Sensors that are connected to the central control system will provide a feel for how a system is moving. With the central operating plant however, there are individual components that are actually moving through the system and will need to be tracked in order to determine its motion through a system as it flows from supplier to customer. Just like the advent of the stationary sensor above, there is the advent of sensor technology that can track moving components in a system, and also the location of moving individuals.

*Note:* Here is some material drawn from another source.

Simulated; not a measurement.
{"formula": "Rb2CuCl4", "space_group": "Cmce", "property": "relaxed structure and ground state", "method": {"name": "rVV10", "program": "VASP 6.6.1", "in_general": "The crystal is relaxed with density functional theory in VASP, a plane-wave PAW code, using rVV10, a nonlocal van der Waals functional, with spin. DFT starts from a learned potential's guess (PET-MAD or PET-OMat) where that lies near the starting structure, and from the starting structure too where the guess goes far. A few collinear magnetic orders are tried wherever a moment survives, and the relaxation keeps the starting symmetry unless such an order lowers it. All this is at 0 K, for perfectly ordered crystals, without zero-point energy, spin–orbit coupling or a Hubbard U. VASP gives the energies, forces and stresses, and our own optimiser moves the atoms and the cell, with the stress corrected for the finite cutoff.", "caveats": ["The ground state's runs didn't search the filling of the open d or f shell, so a state of lower energy, perhaps with a gap, may have been missed."]}, "structure": {"cell": {"a": 15.693, "b": 7.087, "c": 7.088}, "sites": [["Rb", "8d", 0.3599, 0, 0], ["Cu", "4a", 0, 0, 0], ["Cl", "8d", 0.1538, 0, 0], ["Cl", "8f", 0, 0.2302, 0.2302]], "relaxed_in": "rVV10", "starting_structure": "a measured one from the Crystallography Open Database", "before_relaxation": {"space_group": "Cmce", "cell": {"a": 15.534, "b": 7.197, "c": 7.187}, "sites": [["Rb", "8d", 0.3584, 0, 0], ["Cu", "4a", 0, 0, 0], ["Cl", "8d", 0.1496, 0, 0], ["Cl", "8f", 0, 0.234, 0.232]]}}, "values": {"volume_Å3_per_atom": 28.15, "density_g_per_cm3": 3.17, "formation_energy_eV_per_atom": -1.557, "band_gap_eV": 0.08, "least_direct_gap_eV": 0.7, "magnetic_order": "ferromagnetic", "net_spin_moment_μB_per_formula_unit": 1.0, "largest_atomic_spin_moment_μB": 0.52}, "measured": ["Measured at an unlisted temperature: a = 15.534 Å, b = 7.197 Å and c = 7.187 Å (Witteveen et al., Materials Research Bulletin 9, 345, 1974; COD 1528214). The relaxed volume is 1.9% smaller. In the measured cell, the relaxed fractional coordinates put every atom within 0.07 Å of its measured place."], "notes_on_the_results": {"notes": ["Relaxed Rb₂CuCl₄: space group Cmce, 14 atoms in the primitive cell, 28.15 Å³ per atom, 3.17 g/cm³", "Neighbours: Rb has 9 Cl (1 at 3.23, 4 at 3.34 and 4 at 3.55 Å). Cu has 6 Cl (2 at 2.31, 2 at 2.41 and 2 at 2.70 Å) [CuCl₆ octahedron, uneven bonds]. Cl1 has 1 Cu at 2.41 Å and 5 Rb (1 at 3.23 and 4 at 3.55 Å). Cl2 has 2 Cu at 2.31 and 2.70 Å (180° apart) and 4 Rb at 3.34 Å.", "Formation energy: −1.557 eV per atom, from bcc Rb (space group Im-3m), fcc Cu (space group Fm-3m) and Cl₂ molecules.", "Magnetism: undecided, since the lowest states are too close to rank with confidence. One has opposed spins and no net moment, and the results here are for another, which is ferromagnetic, with a net moment of 1.00 μB per formula unit (μ₀M = 0.059 T). The pairs that Cl bridges at over 140° are Cu–Cl–Cu at 5.01 Å (180°). The moments within atomic spheres, whose radii are about 0.4 of each atom's shortest bond and so grow with it, are Cu 0.52, Cl1 0.10, Cl2 0.09 μB.", "No state is clearly lower than this one, of those found from nine collinear starts. On the structure relaxed from parallel spins, rougher runs with fewer k-points give the states these energies in meV per Cu, by the share of Cu–Cu pairs that are opposed: half at 5.01 Å, half at 7.09 Å and none at 8.61 Å, −3.1; half at 5.01 Å, half at 7.09 Å and all at 8.61 Å, −3.0; half at 5.01 Å, half at 7.09 Å and half at 8.61 Å, −2.9; none at 5.01 Å, none at 7.09 Å and all at 8.61 Å, −0.4; parallel, 0; all at 5.01 Å, none at 7.09 Å and none at 8.61 Å (0.4 μB on Cu), +19.0. With the full k-points, and relaxed only where that promised a gain, the best other state lies 2.7 meV per Cu lower. That is within these runs' error, and here parallel spins are shown. The gap depends on the order: in rVV10 and on the same k-points, the other state, with opposed spins and no net moment, has a gap of 0.37 eV. The list leaves out further states, from +9.9 up.", "Band gap (rVV10): 0.08 eV, from the top of the valence bands at the zone-boundary point k = (1, 0, 0) in the majority spin to the bottom of the conduction bands at a point near k = (0, 0.54, 0) in the other. The least direct gap within one spin is 0.70 eV, at a point near k = (0, 0.58, 0). Here k is in the reciprocal axes of the conventional cell."]}, "run_times": {"this_calculation": ["VASP, rVV10 single point, 8 runs (14 atoms): from 77 s (16 k-points, spin-polarised, light settings) to 5.7 min (160 k-points, spin-polarised) on 16 vCPUs, summing to 22 min.", "VASP, rVV10 single point, 7 runs (28 atoms, spin-polarised): from 2.4 min (24 k-points, light settings) to 17 min (80 k-points) on 32 vCPUs (AMD EPYC), summing to 60 min.", "The learned potential PET-OMat, finite-difference Hessian to precondition DFT's relaxation (14 atoms): 10 s on 4 vCPUs (AMD EPYC).", "VASP, rVV10 relaxation (14 atoms, 75 k-points, spin-polarised, 7 steps): 36 min on 16 vCPUs (AMD EPYC).", "VASP, rVV10 single point with band energies (14 atoms, 160 k-points, bands at 135 k-points, spin-polarised): 12 min on 16 vCPUs (AMD EPYC).", "Together these used 50 vCPU-hours."]}}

Throughout warehouses, supply chains and delivery systems there will be a multitude of devices that can be utilized. These include tablets, laptops, cellular phones and also smart watches. Location detection technologies, via the advent of the Global Positioning System, are able to identify utilizing critical technology where critical items are. As a fleet is moving through a delivery system for instance, customers can phone in, or even track via the online system, where exactly their items are in the delivery process. Are the items:

  1. In the warehouse waiting to be loaded
  2. Enroute to delivery
  3. Delivered and signed for

All of this information is usually readily available. For civilians, the best delivery tracking system that is relatable to is Amazon’s delivery system. If you order an item online, via a tracking mechanism, you are able to identify where your item is on the delivery chain. Likewise, for all industrial products, sensors make traceability possible for various reasons including quality and safety. In those instances where products have to be recalled, bar coding or the use of RFID tags that are easily traceable via scanning devices is a tool that supply chain managers utilize to ensure that they are able to keep track of all their product dispersions.

Satellites, sensors and the critical data transmitted via location detection is a means that industrial sites can maintain traceability of their products through a system. ISO 9001 as a system, has a requirement for recall and identification of bad products. Location systems were predominantly designed to satisfy requirements such as these. With an appropriate Location Detection system, various aspects of your operational management will be readily manageable.